On Mon, May 1, 2017 at 9:09 AM, Martin McClure martin@hand2mouse.com wrote:
I see no replies to this on any of the three lists it was sent to, so I guess I'll chime in.
tl;dr: Making a primitive for #hashMultiply, probably a good idea, in some form, since doing it in Smalltalk is awkward. Only hashing every N-th character of large strings, probably a very bad idea. Performance might well get worse, the complexity does not seem justified, and it would open a sizeable security hole.
More verbiage below for those interested.
Regards, -Martin
On 04/18/2017 07:09 PM, Eliot Miranda wrote:
Hi All,
the hash algorithm used for ByteString in Squeak and Pharo is good
for "small" strings and overkill for large strings.
Why do you say it's overkill for large strings? Are there applications with large strings that are being negatively impacted by the current algorithm? Which ones, and impacted how?
It is important in many applications to get well distributed string hashes, especially over the range of strings that constitute things like method names, URLs, etc. Consequently, the current algorithm includes every character in a string. This works very well for "small" strings and results in very slow hashes (and hence long latencies, because the hash is an uninterruptible primitive) for large strings, where large may be several megabytes.
A simple solution for the uninterruptable primitive is to not make it a primitive. Make #hashMultiply a primitive (since this particular kind of numeric modulo computation is really painful in Smalltalk), and do the rest in a loop in Smalltalk. It sounds like you've done the #hashMultiply primitive already.
If the overhead of calling a primitive for each character proves to be too much, even with the faster primitive calling methodologies you talked about in the "Cog Primitive Performance" thread on the Vm-dev list, a more complex primitive could take a range of bytes, so large strings would be done in batches, solving the latency problem.
Let's look at the basic hash algorithm.
[...]
In looking at this I've added a primitive for hashMultiply; primitive #159 implements precisely self * 1664525 bitAnd: 16r0FFFFFFF for SmallInteger and LargePositiveInteger receivers, as fast as possible in the Cog JIT. With this machinery in place it's instructive to compare the cost of the primitive against the non-primitive Smalltalk code.

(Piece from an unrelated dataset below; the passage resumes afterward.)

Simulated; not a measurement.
{"formula": "NaCl·2H2O", "space_group": "P2_1/c", "property": "phonon spectrum", "method": {"name": "harmonic phonons by finite displacements in r²SCAN+rVV10", "program": "The DFT code for the forces and phonopy 4.13 for the interpolation, with our own scripts for the force constants and sums", "known_error": "In our tests of r²SCAN on insulators without moments, the highest optical frequency at Γ, without any longitudinal shift, was typically 1.3% from the measured one (91 crystals) and the entropy at 298 K 1.2% (62), with nine in ten within about 6 and 4%, but one soft polar mode was 30% too low."}, "notes": ["The force constants are from frozen waves at 8 distinct wavevectors, on a superlattice that is at least 12 Å across.", "The LO–TO splitting is from Born charges and ε∞ found by perturbation theory with r²SCAN.", "The optical frequencies at Γ are without the shift of the longitudinal modes.", "The sums over the modes are given whether or not the crystal survives to each temperature, and leave out anharmonicity and thermal expansion.", "An instability between the calculated wavevectors could be missed, as could a weak one to a uniform strain.", "The Debye temperature is that of a Debye spectrum with the same mean frequency, and can lie far from the usual one, which rests on the sound waves.", "The dispersion's lines are in the reciprocal axes of the conventional cell, and run from Γ up to the wave that doubles the primitive cell. A point with * is interpolated, which is least sure for the lowest branches, and can make a real mode imaginary. At ζ = 0 the longitudinal modes have their shift for that direction. Only the lowest and the highest modes are listed, and … stands for the rest.", "Wavevectors q are in the reciprocal axes of the conventional cell.", "The remaining notes are on the crystal's structure and ground state.", "The gap in r²SCAN+rVV10 is typically 20 to 30% too narrow, by our tests."], "caution": "Some of these results are doubtful; see the notes after them.", "values": {"has_imaginary_modes": false, "highest_frequency_cm-1": 3690, "optical_frequencies_at_gamma_cm-1": [59, 59, 77, 77, 86, 89, 89, 91, 114, 116, 117, 120, 129, 132, 136, 140, 143, 146, 152, 153, 164, 167, 170, 180, 186, 189, 195, 203, 208, 214, 215, 216, 222, 223, 232, 234, 234, 253, 253, 262, 264, 287, 287, 288, 294, 420, 427, 439, 453, 454, 477, 492, 513, 520, 538, 539, 541, 573, 578, 589, 595, 601, 602, 637, 638, 660, 676, 677, 696, 1606, 1606, 1646, 1649, 1651, 1655, 1672, 1674, 3501, 3502, 3505, 3507, 3511, 3525, 3531, 3533, 3549, 3550, 3580, 3597, 3657, 3658, 3667, 3673], "highest_longitudinal_frequency_at_gamma_cm-1": 3690, "frequencies_at_zone_boundary_cm-1": {"q = (0, 1/2, 0)": [34, 34, 39, 39, 75, 75, 76, 76, 94, 94, 101, 101, 114, 114, 121, 121, 131, 131, 141, 141, 150, 150, 162, 162, 172, 172, 186, 186, 192, 192, 209, 209, 210, 210, 223, 223, 231, 231, 236, 236, 257, 257, 264, 264, 286, 286, 292, 292, 424, 424, 456, 456, 468, 468, 512, 512, 530, 530, 536, 536, 576, 576, 592, 592, 603, 603, 643, 643, 669, 669, 701, 701, 1606, 1606, 1648, 1648, 1655, 1655, 1673, 1673, 3501, 3501, 3506, 3506, 3525, 3525, 3532, 3532, 3549, 3549, 3598, 3598, 3657, 3657, 3672, 3672], "q = (1/2, 0, 0)": [35, 49, 67, 76, 80, 84, 88, 88, 94, 102, 102, 102, 111, 111, 114, 120, 135, 139, 140, 147, 149, 152, 156, 156, 169, 170, 176, 177, 188, 200, 203, 208, 209, 214, 217, 220, 224, 233, 234, 237, 256, 257, 258, 263, 284, 291, 293, 295, 410, 417, 432, 434, 461, 486, 493, 498, 513, 521, 557, 562, 565, 577, 587, 593, 595, 605, 615, 637, 678, 679, 689, 694, 1611, 1611, 1642, 1652, 1652, 1657, 1674, 1681, 3505, 3505, 3507, 3507, 3514, 3526, 3532, 3536, 3550, 3550, 3583, 3590, 3657, 3660, 3669, 3689], "q = (0, 1/2, 1/2)": [50, 50, 74, 74, 75, 75, 77, 77, 96, 96, 109, 109, 111, 111, 116, 116, 132, 132, 133, 133, 157, 157, 160, 160, 174, 174, 181, 181, 193, 193, 197, 197, 212, 212, 218, 218, 230, 230, 231, 231, 259, 259, 262, 262, 288, 288, 291, 291, 416, 416, 419, 419, 484, 484, 499, 499, 538, 538, 568, 568, 570, 570, 590, 590, 600, 600, 611, 611, 676, 676, 705, 705, 1612, 1612, 1641, 1641, 1656, 1656, 1676, 1676, 3508, 3508, 3508, 3508, 3520, 3520, 3535, 3535, 3549, 3549, 3594, 3594, 3659, 3659, 3672, 3672], "q = (0, 0, 1/2)": [53, 53, 62, 62, 76, 76, 78, 78, 97, 97, 103, 103, 112, 112, 122, 122, 128, 128, 134, 134, 161, 161, 166, 166, 170, 170, 177, 177, 192, 192, 201, 201, 212, 212, 218, 218, 231, 231, 233, 233, 254, 254, 262, 262, 288, 288, 292, 292, 411, 411, 427, 427, 479, 479, 502, 502, 549, 549, 557, 557, 573, 573, 590, 590, 599, 599, 614, 614, 676, 676, 702, 702, 1613, 1613, 1641, 1641, 1656, 1656, 1676, 1676, 3508, 3508, 3512, 3512, 3517, 3517, 3534, 3534, 3549, 3549, 3593, 3593, 3659, 3659, 3673, 3673], "q = (1/2, 0, 1/2)": [56, 56, 60, 60, 80, 80, 90, 90, 97, 97, 105, 105, 113, 113, 122, 122, 130, 130, 140, 140, 153, 153, 161, 161, 169, 169, 182, 182, 192, 192, 198, 198, 211, 211, 216, 216, 231, 231, 237, 237, 256, 256, 262, 262, 287, 287, 294, 294, 418, 418, 439, 439, 469, 469, 500, 500, 525, 525, 568, 568, 576, 576, 595, 595, 601, 601, 622, 622, 680, 680, 705, 705, 1604, 1604, 1646, 1646, 1657, 1657, 1674, 1674, 3504, 3504, 3513, 3513, 3518, 3518, 3537, 3537, 3552, 3552, 3598, 3598, 3658, 3658, 3668, 3668], "q = (1/2, 1/2, 0)": [58, 58, 68, 68, 80, 80, 91, 91, 95, 95, 103, 103, 112, 112, 122, 122, 126, 126, 139, 139, 150, 150, 158, 158, 171, 171, 181, 181, 194, 194, 205, 205, 210, 210, 216, 216, 227, 227, 236, 236, 259, 259, 262, 262, 285, 285, 297, 297, 407, 407, 435, 435, 469, 469, 500, 500, 513, 513, 564, 564, 571, 571, 592, 592, 596, 596, 627, 627, 686, 686, 688, 688, 1611, 1611, 1646, 1646, 1656, 1656, 1678, 1678, 3503, 3503, 3508, 3508, 3518, 3518, 3535, 3535, 3550, 3550, 3587, 3587, 3658, 3658, 3679, 3679], "q = (1/2, 1/2, 1/2)": [63, 63, 73, 73, 78, 78, 81, 81, 98, 98, 104, 104, 107, 107, 119, 119, 133, 133, 147, 147, 152, 152, 160, 160, 167, 167, 182, 182, 188, 188, 195, 195, 215, 215, 217, 217, 226, 226, 241, 241, 259, 259, 262, 262, 288, 288, 291, 291, 418, 418, 439, 439, 465, 465, 500, 500, 529, 529, 568, 568, 574, 574, 596, 596, 604, 604, 615, 615, 681, 681, 706, 706, 1604, 1604, 1644, 1644, 1659, 1659, 1673, 1673, 3503, 3503, 3514, 3514, 3515, 3515, 3539, 3539, 3553, 3553, 3597, 3597, 3659, 3659, 3667, 3667]}, "dispersion_cm-1": {"(ζ, 0, 0)": {"ζ = 0": [0, 0, 0, 59, 59, 77, 77, 86, 89, 89, 91, 114, 116, 117, 123, 129, 132, "…", 3599, 3657, 3658, 3667, 3690], "ζ = 1/4*": [25, 28, 61, 70, 72, 76, 81, 85, 86, 90, 98, 109, 110, 113, 120, "…", 3594, 3657, 3659, 3668, 3690], "ζ = 1/2": [35, 49, 67, 76, 80, 84, 87, 88, 95, 102, 102, 102, 111, 111, 114, "…", 3590, 3657, 3660, 3669, 3689]}, "(0, ζ, 0)": {"ζ = 0": [0, 0, 0, 59, 61, 77, 77, 86, 89, 89, 95, 114, 116, 117, 120, 129, 136, "…", 3599, 3657, 3658, 3672, 3673], "ζ = 1/4*": [16, 20, 39, 51, 54, 77, 79, 84, 90, 94, 104, 106, 110, 119, 121, "…", 3599, 3657, 3658, 3672, 3673], "ζ = 1/2": [34, 34, 39, 39, 75, 75, 76, 76, 94, 94, 101, 101, 115, 115, 121, 121, 131, 131, 141, 141, 150, 150, 162, 162, 172, 172, 186, 186, 192, 192, "…", 3532, 3532, 3549, 3549, 3598, 3598, 3657, 3657, 3672, 3672]}, "(0, 0, ζ)": {"ζ = 0": [0, 0, 0, 59, 59, 77, 77, 86, 89, 89, 91, 114, 116, 117, 123, 129, 132, 140, "…", 3610, 3657, 3658, 3667, 3681], "ζ = 1/4*": [29, 32, 63, 63, 64, 76, 76, 80, 85, 93, 95, 111, 111, 115, 119, "…", 3603, 3658, 3659, 3669, 3678], "ζ = 1/2": [53, 53, 62, 62, 76, 76, 78, 78, 97, 97, 103, 103, 112, 112, 122, 122, 128, 128, 134, 134, 161, 161, 166, 166, 170, 170, 177, 177, 192, 192, "…", 3534, 3534, 3549, 3549, 3593, 3593, 3659, 3659, 3673, 3673]}}, "density_of_states": {"bin_width_cm-1": 200, "percent_of_modes": [32, 18, 18, 7, 0, 0, 0, 0, 8, 0, 0, 0, 0, 0, 0, 0, 0, 12, 4]}, "mean_frequency_cm-1": 955, "mean_frequency_by_element_cm-1": {"Na": 186, "O": 359, "H": 1651, "Cl": 130}, "debye_temperature_of_the_mean_frequency_K": 1832, "widest_gap_cm-1": 1820, "branch_groups": [{"branches": 40, "range_cm-1": [0, 246], "kinetic_energy_percent": {"O": 43, "Cl": 29, "Na": 22}}, {"branches": 4, "range_cm-1": [253, 266], "kinetic_energy_percent": {"O": 56, "Na": 31}}, {"branches": 4, "range_cm-1": [284, 298], "kinetic_energy_percent": {"O": 47, "Na": 42}}, {"branches": 20, "range_cm-1": [405, 648], "kinetic_energy_percent": {"H": 94}}, {"branches": 4, "range_cm-1": [660, 707], "kinetic_energy_percent": {"H": 94}}, {"branches": 2, "range_cm-1": [1604, 1614], "kinetic_energy_percent": {"H": 93}}, {"branches": 4, "range_cm-1": [1640, 1662], "kinetic_energy_percent": {"H": 93}}, {"branches": 2, "range_cm-1": [1670, 1681], "kinetic_energy_percent": {"H": 94}}, {"branches": 8, "range_cm-1": [3501, 3540], "kinetic_energy_percent": {"H": 95}}, {"branches": 2, "range_cm-1": [3548, 3553], "kinetic_energy_percent": {"H": 93}}, {"branches": 2, "range_cm-1": [3580, 3624], "kinetic_energy_percent": {"H": 93}}, {"branches": 2, "range_cm-1": [3657, 3660], "kinetic_energy_percent": {"H": 94}}, {"branches": 2, "range_cm-1": [3667, 3690], "kinetic_energy_percent": {"H": 94}}], "zero_point_energy_meV_per_atom": 177.6, "vibrational_free_energy_meV_per_atom": {"50 K": 177, "100 K": 175, "200 K": 166, "298 K": 149, "600 K": 71, "1000 K": -77}, "vibrational_entropy_J_per_K_mol_atoms": {"50 K": 1.8, "100 K": 5.7, "200 K": 13.0, "298 K": 18.6, "600 K": 30.5, "1000 K": 40.3}, "isochoric_heat_capacity_J_per_K_mol_atoms": {"50 K": 3.6, "100 K": 8.0, "200 K": 12.9, "298 K": 15.3, "600 K": 18.4, "1000 K": 20.3}, "isochoric_specific_heat_at_298_K_J_per_g_K": 1.3, "mean_on_site_force_constant_N_per_m": {"Na": 57, "O": 558, "H": 272, "Cl": 45}, "rms_displacement_along_one_axis_at_298_K_Å": {"Na": 0.16, "O": 0.17, "H": 0.222, "Cl": 0.163}, "rms_displacement_along_one_axis_at_0_K_Å": {"Na": 0.073, "O": 0.081, "H": 0.156, "Cl": 0.068}, "rms_displacement_by_axis_at_298_K_Å": {"Na": {"a": 0.167, "b": 0.154, "c": 0.155}, "O": {"a": 0.172, "b": 0.171, "c": 0.174}, "H": {"a": 0.215, "b": 0.231, "c": 0.227}, "Cl": {"a": 0.159, "b": 0.17, "c": 0.155}}}, "structure": {"cell": {"a": 6.281, "b": 10.021, "c": 6.423, "beta": 115.24}, "sites": [["Na", "4e", 0.0183, 0.1692, 0.4535], ["O", "4e", 0.2156, 0.6785, 0.8296], ["O", "4e", 0.2319, 0.0101, 0.7345], ["H", "4e", 0.2248, 0.5874, 0.7798], ["H", "4e", 0.2527, 0.0418, 0.8856], ["H", "4e", 0.3744, 0.6955, 0.9451], ["H", "4e", 0.386, 0.5212, 0.2536], ["Cl", "4e", 0.2904, 0.122, 0.2159]], "relaxed_in": "r²SCAN+rVV10", "starting_structure": "a measured one from the Crystallography Open Database"}, "ground_state": {"method": "r²SCAN+rVV10", "program": "dft", "energy_above_hull_meV_per_atom": 6, "magnetic_order": "none"}, "notes_on_the_results": {"notes": ["The zone's boundary is listed only where a wave doubles the cell. The softest mode there has 37% of its kinetic energy on Cl, 33% on O and 25% on Na, and moves the atoms mostly along a.", "The displacements are rough, since they rest on long waves that slide layers, chains or molecules past one another."]}, "run_times": {"this_property": ["r²SCAN+rVV10 single point, 219 runs: from 6 s (32 atoms, 32 k-points) to 18 s (64 atoms, 16 k-points) on 16 vCPUs, summing to 47 min.", "r²SCAN DFPT permittivity and Born charges with their ground state (32 atoms, 32 k-points, further k-points of its own for the field's response): 18 s on 16 vCPUs (AMD EPYC).", "phonopy, phonon spectrum and thermal properties from given force constants (32 atoms): 8 s on 4 vCPUs (AMD EPYC).", "phonopy, phonon density of states from given force constants (32 atoms): 4 s on 4 vCPUs (AMD EPYC).", "phonopy, phonon dispersion from given force constants (32 atoms): 2 s on 4 vCPUs (AMD EPYC).", "Together these used 13 vCPU-hours."]}}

First let me introduce a set of replacement hash functions, newHashN. These hash all characters in strings up to a certain size, and then no more than that number for larger strings. Here are newHash64 and newHash2048, which use pure Smalltalk, including an inlined hashMultiply written to avoid SmallInteger overflow. Also measured are the obvious variants newHash128, newHash256, newHash512 &
mewHash1024.
[...]
So the idea here is to step through the string by 1 for strings sizes up to N - 1, and by greater than 1 for strings of size >= N, limiting the maximum number of characters sampled to between N // 2 and N - 1.
The history of computing is littered with the bones of those who have tried this kind of thing. It doesn't end well. Yes, you get a faster hash function. And then you find, for sets of data that you or your users actually want to use, that you get collisions like crazy, and much worse overall performance than you started with.

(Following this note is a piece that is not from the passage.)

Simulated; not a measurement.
{"formula": "HfTi3N2", "space_group": "C2/m", "property": "Bader charges", "method": {"name": "r²SCAN, with Bader's analysis of the density", "program": "our DFT code", "known_error": "In our tests on over 100 crystals, our DFT code's and VASP's mean charges of an element differed by 0.01 e in the median, and by about 0.3 e at most, in perchlorates, where our DFT code's match a calculation with all the electrons."}, "notes": ["Sites are numbered by element in the order of the structure's list, and are given only where an element's atoms differ by 0.05 e or more.", "A Bader charge is not an oxidation state: in a salt it's usually smaller, and in an alloy it also counts how the atoms share the space.", "Our own script averages the atoms' charges, and gives any maximum of the density on a bond between two like atoms of a non-metal or metalloid to those atoms.", "Electrons between the atoms, as in an electride, count as an atom's unless the density has a maximum there.", "The values leave out spin–orbit coupling."], "caution": "The crystal's structure or ground state is in some doubt; see the notes after the results.", "values": {"mean_charges_e": {"Hf": 1.72, "Ti": 0.75, "N": -1.99}, "charges_of_unlike_sites_e": {"Ti1": 0.77, "Ti2": 0.43, "Ti3": 1.05}, "mean_basin_volumes_Å3": {"Hf": 12.9, "Ti": 14.3, "N": 11.7}}, "structure": {"cell": {"a": 12.756, "b": 3.109, "c": 10.192, "beta": 128.44}, "sites": [["Hf", "4i", 0.1165, 0, 0.4381], ["Ti", "4i", 0.1249, 0, 0.9335], ["Ti", "4i", 0.36, 0, 0.2855], ["Ti", "4i", 0.3689, 0, 0.8043], ["N", "4i", 0.2471, 0, 0.3677], ["N", "4i", 0.4978, 0, 0.2409]], "relaxed_in": "r²SCAN", "starting_structure": "a calculated one from the Alexandria database"}, "ground_state": {"method": "r²SCAN", "program": "our DFT code", "energy_above_hull_meV_per_atom": 110, "magnetic_order": "none"}, "notes_on_the_results": {"notes": ["The remaining notes are on the crystal's structure and ground state.", "Another structure of this formula, one from OQMD in space group Amm2, lies 81 meV per atom below the crystal."]}, "run_times": {"this_property": ["Our DFT code, r²SCAN single point with Bader charges (12 atoms, 576 k-points): 19 s on 16 vCPUs (AMD EPYC)."]}}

Sure, it works OK for the sets of data that the designer *tested*, and probably for the sets of data that they *anticipated*. But real-world data is tricky. It includes data sets where the characters that differ are the ones that the hash thinks are unimportant, and there goes your performance, by orders of magnitude. For instance, early versions of Java used a limited number of characters to hash strings. One of the biggest compatibility-breaking changes they were forced to make in later Java versions was to consider *all* characters in hashing. It turned out that it was very common to hash URLs, and many distinct URLs had most of their characters in common.

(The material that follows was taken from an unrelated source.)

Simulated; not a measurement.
{"formula": "C11H13CuN5O4", "space_group": "P-1", "property": "electric field gradients and quadrupole couplings", "method": {"name": "r²SCAN+rVV10", "program": "dft", "known_error": "In our tests on 74 crystals, none a known magnet or with a U, 83 quadrupole couplings lay typically 10% from the measured ones, but small ones can be far off, and in four salts with nearly degenerate d orbitals Fe's Mössbauer splittings were mostly 1.6 to 3 times too large."}, "notes": ["The gradients are for atoms at rest. Vzz is the tensor's principal value of largest size. A coupling is the size of eQVzz/h, for the isotope's tabulated quadrupole moment Q (Stone, IAEA, INDC(NDS)-0833, 2021). A site's number counts its element's sites in the structure's order.", "The gradients are those of the magnetic state, whose order, uneven filling of the orbitals or slight distortion can give a site a gradient or an asymmetry that the structure's symmetry forbids. Where it makes a site's atoms differ, the largest is given. An NQR line leaves out the hyperfine field of that order, which would split it.", "Our tests had no ²H, and no ¹⁴N in a molecule. Where water or a CH₃, NH₃ or NH₄ group turns, a measured coupling is an average, and can be far smaller.", "The remaining notes are on the crystal's structure and ground state.", "r²SCAN binds monovalent Cu in oxides too weakly against divalent Cu and the metal, by about 0.1 eV for each Cu atom in our test against measurement. So it makes Cu₂O unstable against CuO and Cu, though the real one is stable.", "Without a U, the gap in r²SCAN+rVV10 of a compound with moments on an open d shell can be several times too narrow.", "r²SCAN+rVV10 can choose the wrong magnetic order, or give one to a crystal that really has none."], "caution": "Some of these results are doubtful; see the notes after them.", "values": {"sites": {"Cu": {"Vzz_1e21_V_per_m2": -17.2, "asymmetry": 0.02, "Vzz_axis": "at 84° to its shortest bond (to O)", "isotope": "63Cu", "quadrupole_coupling_size_MHz": 91.7, "highest_NQR_line_MHz": 45.8}, "C1": {"Vzz_1e21_V_per_m2": -2.3, "asymmetry": 0.17}, "C2": {"Vzz_1e21_V_per_m2": -2.15, "asymmetry": 0.22}, "C3": {"Vzz_1e21_V_per_m2": 3.87, "asymmetry": 0.07}, "C4": {"Vzz_1e21_V_per_m2": -1.33, "asymmetry": 0.76}, "C5": {"Vzz_1e21_V_per_m2": 3.95, "asymmetry": 0.55}, "C6": {"Vzz_1e21_V_per_m2": 2.74, "asymmetry": 0.41}, "C7": {"Vzz_1e21_V_per_m2": 3.91, "asymmetry": 0.53}, "C8": {"Vzz_1e21_V_per_m2": 2.92, "asymmetry": 0.82}, "C9": {"Vzz_1e21_V_per_m2": 0.78, "asymmetry": 0.36}, "C10": {"Vzz_1e21_V_per_m2": -1.02, "asymmetry": 0.91}, "C11": {"Vzz_1e21_V_per_m2": -0.95, "asymmetry": 0.65}, "O1": {"Vzz_1e21_V_per_m2": 10.7, "asymmetry": 0.74, "isotope": "17O", "quadrupole_coupling_size_MHz": 6.6, "highest_NQR_line_MHz": 1.82}, "O2": {"Vzz_1e21_V_per_m2": -10.1, "asymmetry": 0.93, "isotope": "17O", "quadrupole_coupling_size_MHz": 6.23, "highest_NQR_line_MHz": 1.67}, "O3": {"Vzz_1e21_V_per_m2": 10.1, "asymmetry": 0.92, "isotope": "17O", "quadrupole_coupling_size_MHz": 6.25, "highest_NQR_line_MHz": 1.67}, "O4": {"Vzz_1e21_V_per_m2": 10.1, "asymmetry": 0.93, "isotope": "17O", "quadrupole_coupling_size_MHz": 6.25, "highest_NQR_line_MHz": 1.67}, "N1": {"Vzz_1e21_V_per_m2": -5.93, "asymmetry": 0.49, "isotope": "14N", "quadrupole_coupling_size_MHz": 2.93, "highest_NQR_line_MHz": 2.55}, "N2": {"Vzz_1e21_V_per_m2": -5.56, "asymmetry": 0.12, "isotope": "14N", "quadrupole_coupling_size_MHz": 2.75, "highest_NQR_line_MHz": 2.14}, "N3": {"Vzz_1e21_V_per_m2": -7.49, "asymmetry": 0.2, "isotope": "14N", "quadrupole_coupling_size_MHz": 3.7, "highest_NQR_line_MHz": 2.96}, "N4": {"Vzz_1e21_V_per_m2": -6.48, "asymmetry": 0.44, "isotope": "14N", "quadrupole_coupling_size_MHz": 3.2, "highest_NQR_line_MHz": 2.76}, "N5": {"Vzz_1e21_V_per_m2": -7.17, "asymmetry": 0.36, "isotope": "14N", "quadrupole_coupling_size_MHz": 3.54, "highest_NQR_line_MHz": 2.98}, "H1": {"Vzz_1e21_V_per_m2": 2.8, "asymmetry": 0.06, "isotope": "2H", "quadrupole_coupling_size_MHz": 0.193, "highest_NQR_line_MHz": 0.148}, "H2": {"Vzz_1e21_V_per_m2": 2.7, "asymmetry": 0.07, "isotope": "2H", "quadrupole_coupling_size_MHz": 0.187, "highest_NQR_line_MHz": 0.143}, "H3": {"Vzz_1e21_V_per_m2": 2.88, "asymmetry": 0.09, "isotope": "2H", "quadrupole_coupling_size_MHz": 0.199, "highest_NQR_line_MHz": 0.154}, "H4": {"Vzz_1e21_V_per_m2": 2.75, "asymmetry": 0.02, "isotope": "2H", "quadrupole_coupling_size_MHz": 0.19, "highest_NQR_line_MHz": 0.144}, "H5": {"Vzz_1e21_V_per_m2": 2.78, "asymmetry": 0.09, "isotope": "2H", "quadrupole_coupling_size_MHz": 0.192, "highest_NQR_line_MHz": 0.148}, "H6": {"Vzz_1e21_V_per_m2": 3.12, "asymmetry": 0.2, "isotope": "2H", "quadrupole_coupling_size_MHz": 0.216, "highest_NQR_line_MHz": 0.173}, "H7": {"Vzz_1e21_V_per_m2": 2.68, "asymmetry": 0.04, "isotope": "2H", "quadrupole_coupling_size_MHz": 0.185, "highest_NQR_line_MHz": 0.141}, "H8": {"Vzz_1e21_V_per_m2": 2.82, "asymmetry": 0.09, "isotope": "2H", "quadrupole_coupling_size_MHz": 0.195, "highest_NQR_line_MHz": 0.151}, "H9": {"Vzz_1e21_V_per_m2": 2.75, "asymmetry": 0.02, "isotope": "2H", "quadrupole_coupling_size_MHz": 0.19, "highest_NQR_line_MHz": 0.144}, "H10": {"Vzz_1e21_V_per_m2": 2.9, "asymmetry": 0.2, "isotope": "2H", "quadrupole_coupling_size_MHz": 0.201, "highest_NQR_line_MHz": 0.16}, "H11": {"Vzz_1e21_V_per_m2": 2.63, "asymmetry": 0.03, "isotope": "2H", "quadrupole_coupling_size_MHz": 0.182, "highest_NQR_line_MHz": 0.138}, "H12": {"Vzz_1e21_V_per_m2": 2.76, "asymmetry": 0.02, "isotope": "2H", "quadrupole_coupling_size_MHz": 0.191, "highest_NQR_line_MHz": 0.144}, "H13": {"Vzz_1e21_V_per_m2": 2.75, "asymmetry": 0.01, "isotope": "2H", "quadrupole_coupling_size_MHz": 0.19, "highest_NQR_line_MHz": 0.143}}}, "structure": {"cell": {"a": 7.845, "b": 8.466, "c": 10.969, "alpha": 69.05, "beta": 76.42, "gamma": 66.3}, "sites": [["Cu", "2i", 0.0003, 0.361, 0.1015], ["C", "2i", 0.0883, 0.9777, 0.7388], ["C", "2i", 0.1083, 0.8256, 0.4032], ["C", "2i", 0.13, 0.2797, 0.6309], ["C", "2i", 0.1423, 0.9879, 0.3523], ["C", "2i", 0.2137, 0.5722, 0.0981], ["C", "2i", 0.2884, 0.9954, 0.4025], ["C", "2i", 0.2931, 0.3085, 0.8934], ["C", "2i", 0.3313, 0.6998, 0.5337], ["C", "2i", 0.3507, 0.5984, 0.1584], ["C", "2i", 0.3671, 0.7844, 0.1004], ["C", "2i", 0.4832, 0.1999, 0.8409], ["O", "2i", 0.1584, 0.441, 0.1641], ["O", "2i", 0.1657, 0.6772, 0.9875], ["O", "2i", 0.224, 0.4722, 0.8278], ["O", "2i", 0.2229, 0.2302, 0.0027], ["N", "2i", 0.0172, 0.1099, 0.2624], ["N", "2i", 0.04, 0.1492, 0.6562], ["N", "2i", 0.1997, 0.6761, 0.4922], ["N", "2i", 0.3435, 0.1375, 0.363], ["N", "2i", 0.3789, 0.8468, 0.4957], ["H", "2i", 0.1306, 0.3557, 0.5274], ["H", "2i", 0.0569, 0.3739, 0.6886], ["H", "2i", 0.2014, 0.9222, 0.7992], ["H", "2i", 0.2331, 0.8883, 0.1165], ["H", "2i", 0.2742, 0.2075, 0.6538], ["H", "2i", 0.2743, 0.2525, 0.2959], ["H", "2i", 0.3111, 0.5679, 0.2646], ["H", "2i", 0.4093, 0.5863, 0.609], ["H", "2i", 0.401, 0.814, -0.0061], ["H", "2i", 0.4401, 0.1383, 0.4114], ["H", "2i", 0.4862, 0.4926, 0.1453], ["H", "2i", 0.497, 0.0583, 0.8694], ["H", "2i", 0.5005, 0.2524, 0.734]], "relaxed_in": "r²SCAN+rVV10", "starting_structure": "a measured one from the Crystallography Open Database"}, "ground_state": {"method": "r²SCAN+rVV10", "program": "dft", "energy_above_hull_meV_per_atom": 170, "magnetic_order": "antiferromagnetic"}, "notes_on_the_results": {"notes": ["By Löwdin's projections, Cu's d orbitals hold 9.29 electrons, and dxy + dx²−y² − (dxz + dyz)/2 − dz² is −0.60, with z along the axis of Vzz. These counts move charge from anions to cations, so they compare only between sites with like neighbours, and to about 0.03 electron. A positive imbalance makes Vzz more positive, but uneven p orbitals, which aren't counted, often outweigh it.", "Where the asymmetry is near 1, Vzz's sign and axis say little."]}, "run_times": {"this_property": ["r²SCAN+rVV10 single point with electric field gradients (68 atoms, 80 k-points, spin-polarised): 2.9 min on 16 vCPUs (AMD EPYC).", "r²SCAN+rVV10 single point (68 atoms, 80 k-points, spin-polarised): 4.0 min on 16 vCPUs (AMD EPYC).", "Together these used 1.8 vCPU-hours."]}}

Was curious about this and found the actual issues [1] if anybody else is interested.
[1] http://bugs.java.com/bugdatabase/view_bug.do?bug_id=4045622
Cheers, Andrei
And you don't always get to choose your data -- sometimes you have an opponent who is actively looking to create collisions as a denial-of-service attack. There was a fair-sized kerfluffle about this a few years ago -- most web scripting languages made it too easy to mount this kind of attack. https://arstechnica.com/business/2011/12/huge- portions-of-web-vulnerable-to-hashing-denial-of-service-attack/ "...an attacker can degenerate the hash table by sending lots of colliding keys. ...making it possible to exhaust hours of CPU time using a single HTTP request." To guard against this kind of attack you need a randomized element in your hash (not a bad idea for Smalltalk, actually, and pretty easy -- mixing in the identity hash of the collection might be sufficient) or a cryptographic hash (not worth the computational expense for most purposes). However, even adding a randomized element would not prevent this kind of attack if you predictably completely ignore some characters of the input string. That just makes it *so* easy to generate data that validates, and is not equal, but causes collisions.
So really, for general-purpose use (i.e. what's built into the language) hash *every* character of *all* strings. If someone finds that this is a performance problem in a real-world situation, it can be addressed in an application-specific way.